Hungarian Historian Peter Kende had asked the court to instruct Nemeth to publish three documents containing crucial data on the period.
One of them is a protocol of Nemeth’s talks with Gorbachev on March 3, 1989, and another is the exchange of letters between Nemeth and Soviet Prime Minister Nikolai Rizkov in the same year. Both of these documents contain information about the withdrawal of Soviet troops from Hungary and on Soviet nuclear weapons stored on Hungary’s territory.
The documents are mentioned in a book of Andras Oplatka, a historian living in Switzerland, which deals with the 1989 events. Oplatka said he had accessed the documents from Nemeth’s private archives.

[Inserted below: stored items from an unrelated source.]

Values estimated by a neural network for materials that may not exist

Na3GaMo2O7F4 (R-3m) was studied in ML-DFT-r2SCAN, where its static k value equals 8.0.
Within ML-DD-RSH-CAM, Tc$_{\mathrm{Li}}$ in triclinic Li$_{2}$CuAsS$_{4}$ (P-1, No. 2) (remark: further charges may be stable) is found to have a (0/-1) charge transition level above the VBM of 2.75 eV.
Within ML-DFT-r2SCAN, rhombohedral Li$_{7}$N$_{2}$I (R3m, No. 160) is found to have a hole effective mass of 5.0 m0.
Within an ML model of a dielectric-dependent hybrid with spin–orbit coupling, the β-(Al$_{0.125}$Ga$_{0.875}$)$_{2}$O$_{3}$/β-Ga$_{2}$O$_{3}$ heterojunction on β-Al$_{0.25}$In$_{0.25}$Ga$_{1.5}$O$_{3}$(010) (remark: this method failed a lab check) is found to have a ΔE$_{v}$ (β-Al$_{0.25}$Ga$_{1.75}$O$_{3}$ relative to β-Ga$_{2}$O$_{3}$) of 0.03 eV.
the SeO$_{2}$ bilayer was studied in ML-r²SCAN+rVV10 (remark: this method failed a lab check), where its W$_{sep}$ equals 0.340 J/m^2.
the monolayer WSSe (S side down)/Sn (100) interface was studied in ML-r²SCAN+rVV10 with HSE06 band edges (remark: this method failed a lab check), where its electron barrier height equals 0.49 eV.
Within ML-DFT-r2SCAN, monoclinic Al$_{2}$Zn$_{5}$CuSn$_{5}$IrAu$_{2}$ (P2$_{1}$/m, No. 11) is found to have a Drude plasma energy ħΩ_p of 4.82 eV.
monoclinic Li$_{4}$SnAuF$_{11}$ (C2/m, No. 12) was studied in ML-DFT-r2SCAN, where its modulus of elasticity in shear equals 19.2 GPa.
GaAs0.8125P0.1875/Ge on Si(001) was studied in ML-HSE06 with spin–orbit coupling (remark: this method failed a lab check), where its ΔE$_{v}$ (GaAs$_{0.8125}$P$_{0.1875}$ relative to Ge) equals -0.69 eV.
Within ML-r²SCAN+rVV10, monoclinic In$_{2}$Al$_{4}$AsP$_{5}$ (Cm, No. 8) is found to have a modulus of elasticity in shear of 43.8 GPa.
trigonal Na$_{3}$Sn$_{2}$GeP$_{3}$ (P3m1, No. 156) was studied in ML-DFT-HSE06, where its ion-clamped dielectric constant equals 9.2.
Within ML-r²SCAN+rVV10, Si$_{0.425}$C$_{0.575}$:H glass (27 at.% H, 2.115 g/cm3) (remark: a learned potential made the glass) is found to have a formation energy per atom (E$_{form}$) of 0.10 eV per atom.
a-SiO$_{2}$/(Th,La)O$_{x}$/a-HfO$_{2}$ (Th:La = 75:25 in the interlayer) was studied in ML-DFT-r2SCAN (remark: a learned potential made the glass; this method failed a lab check; the HfO2 is largely crystalline), where its ΔV$_{th}$ equals -0.457 V.
The (130) surface of BaLaLiTe3 (Cmcm) (from the bulk band edges) was studied in ML-r²SCAN+rVV10, where its ionization potential equals 4.65 eV.
a Hf$_{0.7}$Ga$_{0.3}$O$_{1.35}$N$_{0.34}$/InAlAs$_{2}$ gate stack was studied in ML-r²SCAN with hybrid band edges (remark: a learned potential made the glass; this method failed a lab check), where its CBO (Hf$_{0.7}$Ga$_{0.3}$O$_{1.35}$N$_{0.34}$ minus InAlAs$_{2}$) equals 1.28 eV.
Within ML-RPBE, the triclinic Zn$_{2}$CdHgBiP (1 1 -1) surface (P1, No. 1) is found to have a surface energy γ of 0.19 J/m^2.
Within ML-HSE06 with spin–orbit coupling, the GaN/Mg$_{0.1875}$Cd$_{0.25}$Zn$_{0.5625}$O heterojunction on In$_{0.375}$Ga$_{0.625}$N(0001) (remark: this method failed a lab check) is found to have a ΔE$_{c}$ (Mg$_{0.1875}$Cd$_{0.25}$Zn$_{0.5625}$O relative to GaN) of -0.48 eV.
non-crystalline Ca–Mg–Ta (49 at.% Ca, 39 at.% Mg and 12 at.% Ta) was studied in ML-DFT-r2SCAN (remark: a learned potential made the glass), where its formation energy per atom (E$_{form}$) equals 0.14 eV per atom.
Within ML-DFT-r2SCAN, rhombohedral FeNi$_{6}$ (R-3, No. 148) is found to have a Drude plasma energy ħΩ_p of 6.32 eV.
monoclinic BeGa$_{2}$Si$_{2}$Se$_{5}$ (Pc, No. 7) was studied in ML-r²SCANh, where its ion-clamped dielectric constant equals 7.14.
tetragonal InB$_{3}$P$_{4}$ (I-42m, No. 121) was studied in ML-DFT-r2SCAN (remark: without LO-TO splitting), where its highest-frequency Γ mode without LO–TO splitting equals 738 cm-1.
Within ML-DFT-r2SCAN, Sc2TiO5 (Pnma) is found to have a mean κ$_{lat}$ at room temperature with no phonon–isotope scattering (r2SCAN phonon BTE) of 4.6 W/m·K.
the tetragonal YCu$_{2}$As$_{2}$ (1 0 2) surface (P4/nmm, No. 129) was studied in ML-DFT-r2SCAN, where its work function equals 4.07 eV.
the GaAsSb (81.25% Sb)/Al$_{0.6875}$Ga$_{0.3125}$As$_{0.5}$Sb$_{0.5}$ heterojunction on GaSb(110) was studied in ML-HSE06 with spin–orbit coupling (remark: this method failed a lab check), where its ΔE$_{c}$ (Al$_{0.6875}$Ga$_{0.3125}$As$_{0.5}$Sb$_{0.5}$ relative to GaAs$_{0.1875}$Sb$_{0.8125}$) equals 0.37 eV.
Within ML-DFT-HSE06, Mg on Cu's site in CuGa2AsS2 (I-4m2) (remark: further charges may be stable) is found to have a (+1/0) charge transition level above the VBM of 1.13 eV.
Within ML-HSEsol, Mg3PTe3S (R3m) (remark: without LO-TO splitting) is found to have a highest-frequency Γ mode without LO–TO splitting of 423 cm-1.
Within an ML model of the study of adsorption in HSE06+D4 (starting from r²SCAN's structures), the monoclinic Mg$_{4}$Ta$_{6}$Mo$_{6}$Cu$_{2}$Sb$_{9}$ (1 0 -1) surface (C2/m, No. 12) is found to have an O adsorption energy (HSE06+D4) of -1.39 eV.
Ag5Au6Zn (Cmmm) was studied in ML-DFT-r2SCAN, where its heat of formation equals -0.09 eV per atom.
Within ML-DFT-r2SCAN, VAuTeSe3 (P21/m) is found to have a compression modulus of 26.6 GPa.
Within ML-DFT-r2SCAN, Ga and Sc on each other's sites in ScGa7O12 (P-1) (charge: 0) is found to have a close anti-site pair energy of 0.13 eV.
monoclinic NiCu$_{3}$Ag$_{2}$ (C2/m, No. 12) was studied in ML-DFT-r2SCAN, where its heat of formation equals 0.11 eV per atom.
orthorhombic RhCrF$_{6}$ (Pbam, No. 55) was studied in ML-DFT-HSE06, where its ion-clamped dielectric constant equals 3.04.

Nemeth’s lawyer said at the Tuesday court hearing that his client only held copies of the documents and that he had deposited the originals with the Prime Minister’s Office and the Foreign Ministry upon leaving his post.
Kende’s lawyer insisted that the originals should be in the National Archives of Hungary where they are available for scientific study.
Hungarian laws on public access to documents from this era are controversial. Historians are fighting an ardent battle for the disclosure of pre-1990 secret police files, some of which are kept under wraps by the national security authority until 2060.